Adding Palmer, a player with a reputation as an elite route runner with the ability to separate in either man or zone coverage, which should make him a frequent target in the Bills’ offence this season after signing a three-year $36 million deal back in March, half of which is guaranteed.
“He’s a very good route runner, good hands and he doesn’t have route indicators,” said Bills general manager Brandon Beane. “I feel like this offence uses guys being in the right position. It’s not always having to win one-on-one press as it is just understanding setting guys up and using leverage.”
Palmer should mesh well with the Bills' “everyone eats” philosophy when it comes to throwing the football, where players are targeted based on their ability to get open, not on their draft position, salary, or profile on the depth chart.
It’s an approach that paid dividends by keeping defences guessing about where Josh Allen would go with the football in any given game or any given play.
With the Chargers last season, Palmer caught 39 balls for 584 yards and one touchdown. He saw roughly half the number of targets as rookie Ladd McConkey and two-thirds as many as former first-round pick Quentin Johnston, who struggled with inconsistency securing the football.
“He’s been in an offence where there’s always been another guy, and we just felt like getting him here we could showcase him a little more,” Beane said. “He’s always been a player who’s intrigued me. He’s always looked like a smart player and I think he’s show that here in the spring.”
Palmer’s modesty and team-first attitude should also blend with Buffalo’s culture.
When it was suggested to Palmer this week that he brings elite route-running ability Buffalo, he doubled-down on his need to improve that aspect of his game, despite his success in that regard so far in his career.

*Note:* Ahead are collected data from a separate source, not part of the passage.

Bi₆Te₂Pt₄Se₃O₃₀ (012) surface (#70), from the bulk band edges by ML-HSE06 → ionization potential (IP) 6.8 eV
InGa₃Fe₂W₆O₂₄ (001) surface (#2), from the bulk band edges by ML-r2SCAN+U → ionization potential (IP) 5.3 eV
ErWO4 (P2/c), (11-1) surface, from the bulk band edges by ML-r2SCAN+U (remark: 4f levels left out) → ionization potential (IP) 4.8 eV
ZrOS (P213), (100) surface, from the bulk band edges by ML-r²SCAN → ionization potential (IP) 5.9 eV
RbSbF₄ (201) surface (#55), from the bulk band edges by ML-r²SCAN → ionization potential (IP) 6.8 eV
B₇AsP₆ (021) surface (#5), from the bulk band edges by ML-HSE06 → ionization potential (IP) 5.6 eV
NiPtF6 (R-3), (01-12) surface, from the bulk band edges by ML-r2SCAN+U → ionization potential (IP) 9.1 eV
Bi₃InCa₂Se₈ (010) surface (#12), from the bulk band edges by ML-r2SCAN+rVV10 → ionization potential (IP) 5.3 eV
Sr₂MgS₃ (210) surface (#62), from the bulk band edges by ML-HSE06 → ionization potential (IP) 5.3 eV
FeAuO₄ (112) surface (#109), from the bulk band edges by ML-r²SCAN → ionization potential (IP) 7.1 eV
MnWO₄ (010) surface (#13), from the bulk band edges by ML-r2SCAN+U → ionization potential (IP) 6.0 eV
CaInAsS (112̄0) surface (#160), from the bulk band edges by ML-HSE06 → ionization potential (IP) 4.5 eV
Mg₂RuO₄ (010) surface (#61), from the bulk band edges by ML-r²SCAN → ionization potential (IP) 4.5 eV
WSeS (P-3m1), (0001) surface, from the bulk band edges by ML-HSE06 → ionization potential (IP) 5.4 eV
V₂O₅ (100) surface (#43), from the bulk band edges by ML-HSE06 → ionization potential (IP) 9.7 eV
YTi₂O₄ (130) surface (#63), from the bulk band edges by ML-HSE06 → ionization potential (IP) 2.6 eV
Values estimated by a neural network for real and hypothetical materials (not calculations)

When a (110)-oriented surface of TmCoSi2 [#63] is calculated with ML-r2SCAN meta-GGA, the work function is 3.45 eV.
ML-r2SCAN meta-GGA gives Na2Ac2NpS6 in C2/m a hole mass of 10.1 m_e.

ML-r2SCAN meta-GGA predicts that the (103) surface plane of Ag-Au compound Ag4Au5 in I4/mmm, No. 139 has an adsorption energy of F by r2SCAN of -0.02 eV.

Estimates, from a fitted model

The ML-estimated characteristic Debye temperature of PrFe7O12 has a value of 604 K.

HfGa₂Co₂Cu₁₆Ir (Ama2) was studied in ML-r2SCAN meta-GGA, where its C12 equals 122 GPa.

Hg5Zn7S12 (C2) was studied in ML-r2SCAN meta-GGA, where its C12 equals 53 GPa.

“I pride myself on the routes that I run, so seeing it come to fruition on the field … there’s a still a lot to improve. A lot to improve in my routes, having more patience.”

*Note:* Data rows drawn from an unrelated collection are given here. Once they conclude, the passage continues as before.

{"formula": "ordered CuBTe0.25Se1.75", "sg": "P1", "xc": "ML-r²SCAN", "average electron effective mass [m_0]": 0.50}
{"formula": "Be3Na6P4S16", "sg": "R3m", "xc": "ML-r²SCAN", "average electron effective mass [m_0]": 1.65}
{"formula": "K3Ce3V7S6O37", "sg": "P-1", "xc": "ML-r²SCAN+U", "average electron effective mass [m_0]": 21.4}
{"formula": "CaCr4As4O16", "sg": "Cm", "xc": "ML-r²SCAN+U", "average electron effective mass [m_0]": 3.0}
{"formula": "Ruddlesden-Popper ZrBa2S4", "xc": "ML-r²SCAN", "average electron effective mass [m_0]": 0.271}
{"formula": "Ag3SeF", "sg": "R3", "xc": "ML-r²SCAN", "average electron effective mass [m_0]": 0.268}
{"formula": "NiFeCdP2N2O13", "sg": "P-1", "xc": "ML-r²SCAN+U", "average electron effective mass [m_0]": 24.5}
{"formula": "PuNpBa2O6", "sg": "C2", "xc": "ML-r²SCAN", "average electron effective mass [m_0]": 10.4}
{"formula": "C10H9BrRu", "sg": "P21/m", "xc": "ML-r²SCAN+rVV10", "average electron effective mass [m_0]": 3.9}
{"formula": "Pb2CaCs3Br9", "sg": "P-3m1", "xc": "ML-r²SCAN+rVV10", "average electron effective mass [m_0]": 0.47}
{"formula": "Tl3Ce2BiSe6", "sg": "P21/c", "xc": "ML-r²SCAN+rVV10", "average electron effective mass [m_0]": 1.12}
{"formula": "CaCrF4", "sg": "C2/c", "xc": "ML-r²SCAN+U", "average electron effective mass [m_0]": 5.8}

compound	space group	functional	spin-wave bandwidth [meV]
monoclinic SrCrN<sub>2</sub>	P2<sub>1</sub>/c	ML-r²SCAN	452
# ML estimates for known or invented materials (not simulated directly)

[ML-r²SCAN] monoclinic Pd2Co2InNb [P21/c, No. 14]: ΔH_f = -0.19 eV/atom
[ML-r²SCAN+rVV10] amorphous SiO2–BaO–GeO2–B2O3 (71.1 mol% SiO2, 17.5 mol% BaO, 8.2 mol% GeO2, 3.1 mol% B2O3) (remark: a learned potential made the glass): density ρ = 3.04 g/cm3
[ML-r²SCAN] tetragonal SnNiFe2N [I4/mmm, No. 139]: ΔH_f = -0.02 eV/atom
[ML-r²SCAN] CeNiB12 [F-43m]: ρ(300 K) = 32.8 uOhm cm
[ML-r²SCAN+rVV10] Ca(001) on top of B-terminated ReB2(0001) (remark: this method failed a lab check): reversible work per unit area to separate the interface into two free surfaces = 2.38 J m-2
[ML-r²SCAN] CuBe4 [I-4], Cu and Be on each other's sites, charge: 0: total energy change on exchanging the positions of two nearby atoms = 0.19 eV
[ML-r²SCAN] ZrPt3 on InAlAs2(001): interfacial energy σ = 0.88 J m-2
[ML-r²SCAN] rhombohedral K3CuC4N4 [R3c, No. 161]: K_0 = 19.6 GPa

Palmer may not have chosen Buffalo based on it being close to home but he’s taken advantage of the proximity, spending weekends with his parents throughout the off-season and making up for 11 years away that began when he left Brampton to finish his high school football career in in Florida.
Palmer grew up dreaming of playing in the NBA, playing community basketball with teammates that included Toronto Raptors star R.J. Barrett, among other elite prospects.
“I thought I was going to play in the NBA, but I stopped growing,” said the 6-foot-1 Palmer, who in his mid-teens pivoted back to football, a game he had picked up from his father, Keith, who had played at the University of Windsor.
Young Joshua would attend his dad’s touch football games, and also played on a kids team alongside John Metchie, a second-round NFL draft pick currently with the Houston Texans.
His success in high school earned him a scholarship to Tennessee from where he was made a 2020 third-round selection by the Chargers with whom he spent four seasons.
“I’m learning about the guys and how they think and how they act and how they respond to things, everyone’s humour, everything,” he said of his time so far in Buffalo. “It’s just a time of learning.
“Now it’s just getting used to [Josh Allen’s] tendencies, knowing where he’s going to throw the ball … what I have to do to get to help him get to where he wants to go.”